On 8/11/25 4:31 AM, Hector Martin wrote:
For those who have been following along, I figured it out. I left all the details with Mark on Slack, but TL;DR: The fix is *either one* (or both works too) of these: ceph config set osd rocksdb_cache_index_and_filter_blocks false (Ceph default: true, RocksDB default: false) ceph config set osd rocksdb_cache_shard_bits 0 (or 1, Ceph default: 4, RocksDB default: variable but probably 6) (Restart all OSDs after changing these settings for them to take effect, I don't think they apply live) The side effect of the first option is that it might increase unaccounted heap OSD memory usage (not managed by the cache autosize code), as filter blocks are preloaded and cached outside the block cache. The side effect of the second option is that it reduces the parallelism/core scalability of the block cache. I suspect the impact of either will be generally small for most typical deployments, and the benefit of not having horrible snaptrim thrashing far outweighs it for those affected. Both options were changed from their RocksDB defaults in Ceph commits long ago without any explanation / relevant commit messages, so I suspect this is a case of "some people flipped some knobs that seemed harmless and nobody really tested their impact". Other things have changed since then too, so I can't say when the impact likely began, as there are a lot of other factors involved.
I'll take ownership of that one since I was the one that flipped those knobs. ;)
FWIW, a lot of the discussion around these issues was happening back in the bluestore standup in those days. I recall that the idea behind these changes is that we didn't want index and filter blocks to be able to consume memory outside the context of the cache. IE at the time we were concerned with runaway memory usage of the OSD, so having index and filter blocks cached with high (pinned!) priority in the block cache was preferable to having memory allocated for them without bound and no oversight in RocksDB. The testing we did at the time didn't involve running in scenarios where the RocksDB cache size was this small.
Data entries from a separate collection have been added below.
DFT results

intermetallic Ti2NbIn (space group Fm-3m), Mn atom occupying a Ti lattice site (MnTi), site fraction 1/16
functional: r2SCAN
remark: doubtful: the cells may be in different spin or electronic states, so their differences needn't come from the stated change
electronic density of states near the Fermi level (within about 0.4 eV): 0.815 states/eV per atom
spin polarization P close to the Fermi level: -0.37 %
total magnetic moment per cell: 2.806 μ_B

Ca2Au3InAl4 (space group P-4m2), Ge substituting for In, 1 in 4
functional: HSE06
electronic density of states near the Fermi level (within about 0.4 eV): 0.327 states/eV per atom

intermetallic RhPt2Ni2Al5 (space group P4/mmm), (110) face, thickness t = 6.2 Å
functional: PBEsol
remark: doubtful: the k-mesh, or the interpolation on it, may be too coarse
WF: 4.88 eV

Hg6AsP3Cl4 (space group P1)
functional: r2SCAN+D3(BJ)
E_form: -0.35 eV atom⁻¹

LaRh2P2 (space group I4/mmm), (100) surface, 8.3 Å film
functional: r2SCAN
WF: 4.05 eV

intermetallic Zr5RuFe4 (space group P4/mmm), (101) face, thickness t = 9.3 Å
functional: PET-OMat-S (machine-learned potential)
specific surface energy: 2.22 J m-2

NbW2S5Te (space group Cm), isolated sheet, 1L
functional: HSE06+D3(BJ)
calculated band-gap energy: 0.00 eV

TaNiGe (tantalum nickel germanide) (space group Pnma), (001) face, thickness t = 7.1 Å
functional: r2SCAN+rVV10
WF: 4.41 eV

We didn't have the osd_memory_target autotuning back then and the cache size was a static ratio of the overall bluestore cache size. Back in those days we did regularly see the OSD swings in memory usage depending on the workload.
It seems to me this is really a combination of high memory pressure forcing the RocksDB block cache to shrink to the minimum 64MB, having 16 cache shards, and forcing index/filter blocks into the cache that leads to the bad behavior.
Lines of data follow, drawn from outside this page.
Simulation summary

formula & symmetry & system & theory & remark & result & measured \\
\hline
HfSSe & P3m1 & - & PET-OMAD-S+D3(BJ) (machine-learned potential) & - & volume per atom 21 Å³/atom & - \\
Ta2VSi2Ge & Cmmm & - & r²SCAN & - & DOS within ~0.2 eV of EF 0.495 states/eV per atom & - \\
Ge₆SiC & P3m1 & (0001) biaxial strain, ε = -1.5% & PBEsol & - & volume per atom 19 Å³/atom & - \\
Zn4SeTe3 & R3m & - & PET-OMAD-S (machine-learned potential) & - & volume per atom 27 Å³/atom & - \\
MgHfBi & P4/nmm & - & HSE06 & - & theoretical band gap Eg 0.0 eV & - \\
MgMnNi₄Au₂N₂ & I4/mmm & - & optPBE-vdW & not the ground state & νH 0.335; polycrystalline longitudinal sound velocity 4.943 km s⁻¹; polycrystalline transverse sound velocity 2.461 km s⁻¹; Debye temperature (elastic) 357.6 K & - \\
CaMg2Sb2 & P-3m1 & at 4 GPa & LDA & - & volume per atom 25 Å³/atom & CaMg2Sb2 (P-3m1) at ambient pressure: volume = 28.51 Å³/atom (diffraction) \\
ZrAuGa & F-43m & - & WC & - & conduction-band effective mass 0.37 m₀ & - \\
CuAu-ordered copper indium sulfide & - & - & PBEsol & - & lowest zone-center optical phonon frequency (negative if imaginary) 65.38 1/cm & - \\
TaMoSi₄C₆ & P3m1 & - & HSE06 & - & DOS within ~0.4 eV of EF 0.218 states/eV per atom & - \\
AlInGaBAs₄ & Pm & - & MS1 & - & enthalpy of mixing ΔH_mix from the Pmm2 end members In₂GaBAs₄ and Al₂GaBAs₄ 3.656 meV atom⁻¹ & - \\
CV₂ & P3̄m1 & -2.4% [112̄0] uniaxial strain & HSE06 & - & DOS within ~0.2 eV of EF 0.223 states/eV per atom; energy relative to the unstrained structure 5.035 meV atom⁻¹; uniaxial stress σ (positive in tension) -8.543 GPa & - \\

CoNiAgCu (space group Pmm2)
functional: PBEsol+DMFT
largest lasting moment of a d shell in the paramagnet: 1.459 μB
largest instantaneous moment of a d shell: 1.792 μB
mass enhancement of the quasiparticles: 4.696

SrCaNb2N2O4 (space group I4mm)
functional: PBEsol+DMFT
largest lasting moment of a d shell in the paramagnet: 0.036 μB
largest instantaneous moment of a d shell: 1.453 μB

The root cause is that the sharding defaults to 16 shards, and that filter blocks are cached in the block cache instead of separately (not the RocksDB default). Filter blocks can be up to 17MB or thereabouts, which means with 16 shards, the minimum viable KV block cache size is ~272MB to ensure non-pathological behavior (if a filter block does not fit into its cache shard, it is not cached at all, causing the problem). Since snaptrim uses a lot of memory, it squeezes out the OSD caches and as soon as the RocksDB block cache size drops below that size or so (depending on how large filter blocks you ended up with on a particular OSD), you get pathological thrashing with potentially several gigabytes per second of kernel->user memory copies repeatedly rereading filter blocks from SSTs.
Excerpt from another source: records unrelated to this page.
Simulation summary

With PET-OMat-S (machine-learned potential), we obtain for InAlS2 [P-1, No. 2] a V/N of 26 A^3/atom.
Calculations on BaSrBi2O5 [Pnma, No. 62] with MACE-MPA-0 (machine-learned potential) yield a V/N of 22 A^3/atom.
With PET-OMat-S (machine-learned potential), we obtain for Hg8S6TeSe [Pm, No. 6] a V/N of 29 A^3/atom.
With DFT-HSE06, we obtain for CaIn2PbBr6 [R3, No. 146] a V/N of 38 A^3/atom.
With rev-vdW-DF2, we obtain for MoVSe4 [Pm, No. 6] a V/N of 20 A^3/atom.
With DFT (LDA), we obtain for SrRu2Ge2 [Fddd] a V/N of 20 A^3/atom.
Calculations on PtNiZn3 [C2/c] with MACE-MPA-0 (machine-learned potential) yield a V/N of 14 A^3/atom.
Calculations on TaSb [P213, No. 198] with mBEEF yield a V/N of 19 A^3/atom.
Measurements on PtSn2 (Fm-3m) find a volume of 22.25 Å³/atom (diffraction). With DFT-r2SCAN, we obtain for PtSn2 [P21/c] a V/N of 23 A^3/atom.
With Stillinger-Weber (force field), we obtain for HgZnSe2 [Pmn21] a V/N of 25 A^3/atom.
Calculations on Sc2CSe [R3m, No. 160] with DFT-HSE06 yield a V/N of 21 A^3/atom.
Calculations on Co5Al3 [Cmmm, No. 65] with DFT-PBEsol yield a V/N of 11 A^3/atom.
Calculations on Nb7WCo16 [P-43m, No. 215] with DFT-HSE06 yield a V/N of 12 A^3/atom.
With rVV10, we obtain for GeO [Imm2] a V/N of 20 A^3/atom.
Calculations on Ba2C2Br [C2/c, No. 15] with TM yield a V/N of 27 A^3/atom.
Calculations on Pt2Pd3Cu [P4/mmm] with PET-MAD-S 1.6 (machine-learned potential) yield a V/N of 15 A^3/atom.
Calculations on SnGeTe2S2 [C2, No. 5] with PET-MAD-S 1.6+D3(BJ) (machine-learned potential) yield a V/N of 30 A^3/atom.
With MS-B86bl, we obtain for LaIrZn [P-62m, No. 189] a V/N of 21 A^3/atom.
Calculations on Ti4Mo2NiRh [P4/mmm, No. 123] with DFT-PBEsol yield a V/N of 14 A^3/atom.
Calculations on HfTi2C [Cmmm] with DFT-r2SCAN yield a V/N of 16 A^3/atom.
Calculations on InGaAl2O6 [C2/c, No. 15] with r²SCAN+D3(BJ)-ATM yield a V/N of 11 A^3/atom.
With r²SCAN+D3(BJ), we obtain for Sn2Mo2S5Se3 [Cm, No. 8] a V/N of 22 A^3/atom.
With r²SCAN+D3(BJ)-ATM, we obtain for Ba2SrAg [R3m, No. 160] a V/N of 52 A^3/atom.
Calculations on Nb3VMo2Al2 [C2] with PET-OMAD-S (machine-learned potential) yield a V/N of 16 A^3/atom.
As measured, MgGa (I41/a) has a volume of 19.16 Å³/atom (diffraction). Calculations on MgGa [Cmcm, No. 63] with DFT-PBEsol yield a V/N of 20 A^3/atom.
Calculations on Zr6SnGeSi2 [Amm2, No. 38] with DFT-PBEsol yield a V/N of 19 A^3/atom.
With DFT-PBEsol, we obtain for In5GeSe3S [Cm, No. 8] a V/N of 23 A^3/atom.
Calculations on Mn2Fe3Co6Ge [Immm] with PET-OMat-S (machine-learned potential) yield a V/N of 12 A^3/atom.
With DFT-PBEsol, we obtain for Li2Si3GeAs6 [P1, No. 1] a V/N of 22 A^3/atom.
With SevenNet-l3i5 (machine-learned potential), we obtain for SrGaP [Pnma, No. 62] a V/N of 25 A^3/atom.
With PET-MAD-S 1.6 (machine-learned potential), we obtain for Ca2Ag8BiSb [P-4m2] a V/N of 21 A^3/atom.
Calculations on CaAg2SnGe [Cmcm, No. 63] with PET-OMat-S (machine-learned potential) yield a V/N of 23 A^3/atom.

My thought is that unless testing says us otherwise, we probably should drop the shard count down to around 4 and bump up the minimum cache allocation a bit. We could disable storing index/filter blocks in the block cache and now the osd_memory_target code will attempt to compensate for it (which we didn't have before), but it feels a bit like going backwards (ideally we would be accounting for all significant memory usage in the OSD).
Fixing this *might* mean that bluefs_buffered_io can be flipped to false too.
This is one of the most exciting aspects of this discovery imho!
As for who is likely affected, it depends on snaptrim memory usage vs. osd_memory_target. If you can guarantee 1GB or so (rough) for managed caches, then it might never affect you, though it still depends on what PriCache wants to do and it might still squeeze the KV cache under some other set of conditions. With the default of 4G for osd_memory_target, my guess is things are just about on the edge of being safe enough most of the time, which is probably why most people don't see things go horribly wrong. If you increase osd_memory_target above the default, you're probably safe. If you decrease it, you're in danger.
Hence the bluefs_buffered_io crutch. Even if you hit this, if you have enough page cache to keep the SST files cached, it doesn't really affect you either.
Either of the above settings makes it impossible for this pathological situation to occur. rocksdb_cache_index_and_filter_blocks=false is safest, rocksdb_cache_shard_bits=0 could allow for some thrashing if multiple SSTs are involved, rocksdb_cache_shard_bits=1 is borderline, but neither should allow for the extreme pathological behavior where a single thread thrashes reads repeatedly at extreme speeds in any case (which is what I experienced).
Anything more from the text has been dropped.